ASSIGNMENT
One part of the entries below is wanted: the lines from the one containing "PBEsol predicts that LaNi2Al3" through the one containing "r²SCAN gives RbAgSc2S4". Write those out exactly and nothing else.

[[ DATA TO EXAMINE open ]]

DFT results

r²SCAN+rVV10 gives C15 NbCr2 (Fd-3m) an electronic DOS in a window of about ±0.4 eV centered on the Fermi energy of 1.018 states/eV per atom.

PBEsol gives MgAu2Se4 (I41/a) a lowest Γ-point phonon frequency excluding acoustic modes (imaginary reported as negative) of 52.40 1/cm.

r²SCAN+SOC gives CdHgSe2 (P4/mmm) (remark: doubtful) an energy relative to the composition-weighted average of CdSe and HgSe in their Fm-3m forms of 5.424 meV atom⁻¹.

PBEsol predicts that NbPt3 (P6_3/mmc) has a stiffness matrix element C33 of 449.3 GPa, a stiffness matrix element C44 of 75.34 GPa, a Poisson's ratio (Voigt–Reuss–Hill average) of 0.329, a vL (polycrystal) of 4.833 km/s, a polycrystalline transverse sound velocity of 2.438 km/s and a Debye temperature ΘD from the average sound velocity of 327.1 K.

HSE06+BSE predicts that PNO (I2_12_12_1) (-2% biaxial strain parallel to (010)) has a ground-state direct-exciton binding energy of 0.975 eV, an E_opt (first bright exciton) of 6.187 eV and a refractive index at 589 nm including excitonic effects of 1.885.

HSE12s gives Ti6SiSn2 (P-62m) a V/N of 17.6 Å3/atom.

r²SCAN+rVV10 predicts that CoSb2 (I4/mcm) has an electronic DOS in a window of about ±0.2 eV centered on the Fermi energy of 0.834 states/eV per atom.

HSE06+D3 predicts that TlCl2Br (Cm) (P = 3 GPa) has a calculated band gap of 2.94 eV.

MACE-MPA-0 (machine-learned potential) predicts that Sc2Zr2Ag (I4/mmm) has a bulk modulus B of 70 GPa.

HSE06 predicts that Mg4IrRhSn2 (P-6m2) (remark: doubtful: it includes the strain energy of another functional's geometry) has a formation energy of -0.53 eV/atom.

PET-MAD-S 1.6+D3(BJ) (machine-learned potential) gives AlRhF6 (R-3) a lowest Γ-point phonon frequency excluding acoustic modes (imaginary reported as negative) of 178.8 1/cm.

r²SCAN+D3(BJ) gives InGaS2 (R3m) a V/N of 23.9 Å3/atom.

PBEsol predicts that B1 NaF (+1.5% biaxial strain parallel to (111)) (remark: doubtful; without LO-TO splitting) has a highest optical phonon frequency at Γ of 240 1/cm. As measured, unstrained NaF (Fm-3m) has a highest zone-centre phonon of 250.5 cm⁻¹.

LDA predicts that AgBiSF2 (Cmcm) (remark: doubtful: it relaxed to a cell whose proportions differ from the given one's by over 8%) has a formation energy of -1.35 eV/atom.

rev-vdW-DF2 predicts that CaPtZn2 (P4/mmm) (remark: without LO-TO splitting) has a highest optical phonon frequency at Γ of 254 1/cm.

HISS+SOC predicts that Pb3Sb2S4Te2 (R-3m) has a calculated Eg (direct) of 0.350 eV.

LDA gives Zr3NiN (Cmcm) (remark: doubtful: it includes the strain energy of another functional's geometry) a formation energy of -1.16 eV/atom.

r²SCAN predicts that In2Ga2P3As (R3m) (remark: without LO-TO splitting) has a highest optical phonon frequency at Γ of 368 1/cm.

WC predicts that PtAgCu6 (P4/mmm) has an electronic DOS in a window of about ±0.2 eV centered on the Fermi energy of 0.273 states/eV per atom.

HSE06 predicts that KRbLaYTe4 (P2/m) ((001)-plane biaxial strain: +1.6%, cell clamped out of plane) (remark: without LO-TO splitting) has a highest optical phonon frequency at Γ of 159 1/cm.

PBEsol predicts that monoclinic ZrO2 (-2.4% uniaxial strain parallel to [010]) has a strain energy of 4.616 meV atom⁻¹ and a stress along the uniaxial loading direction (positive for tension) of -5.028 GPa.

SevenNet-0 (machine-learned potential) gives Cd2HgSSe2 (P3m1) a lowest Γ-point phonon frequency excluding acoustic modes (imaginary reported as negative) of 26.64 1/cm.

HSE06 gives HgZn2CdSSe3 (Cm) (+0.75% biaxial strain in the (001) plane) a calculated band gap of 1.31 eV.

r²SCAN gives BaSrCa2P2O (I4mm) (+1% uniaxial strain parallel to [001]) a lowest Γ-point phonon frequency excluding acoustic modes (imaginary reported as negative) of 81.66 1/cm.

SevenNet-0 (machine-learned potential) predicts that CsLuS2O8 (P-3m1) has a lowest Γ-point phonon frequency excluding acoustic modes (imaginary reported as negative) of -36.67 1/cm.

BLYP gives HgZn3Se2Te2 (P3m1) a calculated band gap of 0.00 eV.

r²SCAN predicts that CaPdGaGe (R3m) has a calculated band gap of 0.00 eV.

PBEsol predicts that LaNi2Al3 (P6/mmm) has an intrinsic resistivity at 300 K of 26.7 μΩ cm.

r²SCAN gives RbAgSc2S4 (P-6m2) an orientationally averaged electronic relative permittivity εr,∞ of 6.152, a directionally averaged long-wavelength refractive index of 2.480 and an optical birefringence (extraordinary minus ordinary) of -0.261.

r²SCAN gives CuGe2P3 (Cm) a lattice constant a of 6.566 Å, a cell parameter along the b axis of 11.30 Å, a lattice parameter c of 3.783 Å, a ρ of 4.366 g/cm³, a mean NN distance of 2.270 Å and a Cu–neighbour distance averaged over the 4 closest atoms of 2.254 Å. When CuGe2P3 (phase not stated) is measured, the density is 4.318 g/cm³.

HSE06 predicts that TaPt2 (Cmcm) (+1.5% uniaxial strain along [100], other dimensions held) has an electronic DOS in a window of about ±0.2 eV centered on the Fermi energy of 0.281 states/eV per atom, a strain energy of 5.054 meV atom⁻¹ and a stress along the uniaxial loading direction (positive for tension) of 6.644 GPa.

r²SCAN predicts that Al2Pt (I4/mcm) has a bulk resistivity × MFP, c direction of 12.48 10⁻¹⁶ Ω m².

[[ DATA TO EXAMINE closed ]]

ANSWER TO THE EXERCISE
PBEsol predicts that LaNi2Al3 (P6/mmm) has an intrinsic resistivity at 300 K of 26.7 μΩ cm.

r²SCAN gives RbAgSc2S4 (P-6m2) an orientationally averaged electronic relative permittivity εr,∞ of 6.152, a directionally averaged long-wavelength refractive index of 2.480 and an optical birefringence (extraordinary minus ordinary) of -0.261.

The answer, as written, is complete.